■ **PROBLEM**: According to the web page on writing data with PureHDF, which HDF5 data type is used as a workaround for storing nullable value types?

■ **EXCERPTED PASSAGE**:
Most data can simply be added to the H5File or H5Group dictionary like this:
var file = new H5File()
{
["my-dataset"] = data // data contains the simple or complex data you want to write
};
However, there are a few cases where a little bit more work is required. These are described in the following sections.
Object References
Use the H5ObjectReference type to create object references. Variables of type H5Dataset can be implicitly casted to H5ObjectReference, i.e. no explicit casting is required. Here is an example:
var dataset1 = new H5Dataset(data: 1);
var dataset2 = new H5Dataset(data: 2);
var file = new H5File
{
["data1"] = dataset1,
["data2"] = dataset2,
["reference"] = new H5ObjectReference[] { dataset1, dataset2 }
};
Nullable Value Types
To write nullable value type data use the generic version of H5Dataset (or H5Attribute). If you use the non-generic one instead, you will get a compiler warning. It is necessary to use the generic H5Dataset<T> in combination with null data because null looses all type information at runtime and then PureHDF does not know how to encode it. The generic type parameter keeps that type information.
Example:
int? value = 1; // or null
var file = new H5File()
{
["my-dataset"] = new H5Dataset<int?>(value)
};
As there is no native support for nullable values types in the HDF5 file format, here is some technical background about the workaround PureHDF uses:
Nullable value types (e.g. int?) require special handling within the HDF5 file because we need a way to store the possible null value. The HDF5 variable-length sequence data type is a good, though not perfect solution, for this problem if we only use the first element of the sequence. Since a variable-length sequence has no predefined length, a reference (or pointer) is stored in the dataset itself. And this reference points to the global heap where the actual data lives. In case this reference consists only of zeros, it means that the value is undefined (= null).

■ **DATA BLOCK**:
0.7587], ["O", 0.3118, 0.6351, 0.9587], ["O", 0.7194, 0.0832, 0.8201], ["O", 0.2018, 0.1502, 0.8691], ["O", 0.6558, 0.3145, 0.9595], ["O", 0.2487, 0.1602, 0.672], ["Tm", 0.7879, 0.4044, 0.765], ["O", 0.7572, 0.7199, 0.6731], ["Tm", 0.6599, 0.0188, 0.6461], ["Tm", 0.8956, 0.919, 0.7634], ["Tm", 0.0686, 0.0699, 0.8326], ["O", 0.9756, 0.9669, 0.9619], ["Tm", 0.1121, 0.2844, 0.8842], ["O", 0.6954, 0.8136, 0.7832], ["Tm", 0.6561, 0.5287, 0.7013], ["O", 0.0897, 0.427, 0.9135], ["O", 0.0299, 0.144, 0.9183], ["O", 0.4796, 0.9979, 0.8618], ["O", 0.0147, 0.496, 0.9627], ["O", 0.7825, 0.6519, 0.6185], ["La", 0.1879, 0.3781, 0.9487], ["O", 0.0214, 0.4994, 0.6236], ["O", 0.159, 0.2809, 0.8098], ["O", 0.6352, 0.2038, 0.7791], ["Tm", 0.0693, 0.5616, 0.7058], ["La", 0.1853, 0.0584, 0.7114], ["Tm", 0.2214, 0.6564, 0.6441], ["La", 0.524, 0.6719, 0.924], ["Tm", 0.2824, 0.0066, 0.8646], ["O", 0.9642, 0.1783, 0.8505], ["O", 0.2926, 0.6448, 0.7309], ["Tm", 0.4272, 0.3605, 0.8751], ["O", 0.2007, 0.7542, 0.6826], ["N", 0.4954, 0.515, 0.9597], ["La", 0.8554, 0.6983, 0.8887], ["O", 0.5034, 0.4539, 0.8352], ["O", 0.688, 0.8658, 0.6196], ["Tm", 0.9578, 0.201, 0.726], ["O", 0.8282, 0.177, 0.6204], ["O", 0.8631, 0.6135, 0.8456], ["N", 0.153, 0.4686, 0.6776], ["O", 0.5979, 0.5082, 0.9015], ["Tm", 0.59, 0.6108, 0.762], ["O", 0.4916, 0.4844, 0.6182], ["O", 0.5804, 0.9784, 0.7349], ["Tm", 0.7449, 0.8677, 0.6978], ["Tm", 0.2281, 0.9341, 0.7938], ["Tm", 0.2989, 0.6898, 0.7775], ["La", 0.2868, 0.2939, 0.7689], ["Tm", 0.5355, 0.1064, 0.8179], ["O", 0.1506, 0.3081, 0.6207], ["Tm", 0.9985, 0.315, 0.6469], ["O", 0.4331, 0.1747, 0.9014], ["O", 0.1603, 0.8764, 0.9001], ["O", 0.8787, 0.8865, 0.849], ["Tm", 0.6541, 0.9843, 0.7773], ["Tm", 0.7498, 0.2881, 0.6948], ["O", 0.2017, 0.862, 0.9599], ["La", 0.7071, 0.6651, 0.8242], ["O", 0.3355, 0.1054, 0.8237], ["O", 0.1773, 0.2811, 0.7278], ["N", 0.4264, 0.9122, 0.7926], ["O", 0.306, 0.3342, 0.9164], ["La", 0.4973, 0.0113, 0.9124], ["O", 0.187, 0.8253, 0.8389], ["O", 0.4716, 0.4869, 0.6757], ["Tm", 0.8313, 0.0085, 0.9363], ["O", 0.9184, 0.3737, 0.7317], ["O", 0.4654, 0.4504, 0.7339], ["Tm", 0.5026, 0.3528, 0.9367]]}, "definitions": "The barrier for holes is the channel's valence edge less the insulator's, and that for electrons is the insulator's conduction edge less the channel's. By our own rule, the glass's valence edge passes over one filled level for every 20 anions, which in oxides usually puts it 0.2 to 0.7 eV under the highest, and with nitrogen can put it further. Its conduction edge passes over up to as many empty levels that are spread over fewer than ten atoms.", "run_times": ["r²SCAN and HSE06 on the channel's crystal in our DFT code (4 atoms): 11 s on 16 vCPUs (Intel Xeon).", "melt, quench and vibrations of the glass with PET-MAD, 6 runs (97 atoms): 993 to 2,987 s each on 4 vCPUs (AMD EPYC, Intel Xeon).", "r²SCAN relaxation of the glass in our DFT code, 6 runs (97 atoms): 182 to 923 s each on 16 vCPUs (AMD EPYC, Intel Xeon).", "levels of the glass in our DFT code, once with HSE06 and twice with dielectric-dependent PBE0, 6 runs (97 atoms): 268 to 730 s each on 16 vCPUs (AMD EPYC, Intel Xeon).", "melt and quench of the insulator on the channel with PET-MAD, 10 runs (281 atoms): 1,071 to 1,629 s each on 16 vCPUs (AMD EPYC).", "r²SCAN relaxation of the stack in our DFT code, 10 runs (371 atoms): 504 to 968 s each on 16 vCPUs (AMD EPYC, Intel Xeon)."]}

■ **RESPONSE TO THE EXERCISE**: The HDF5 variable-length sequence data type.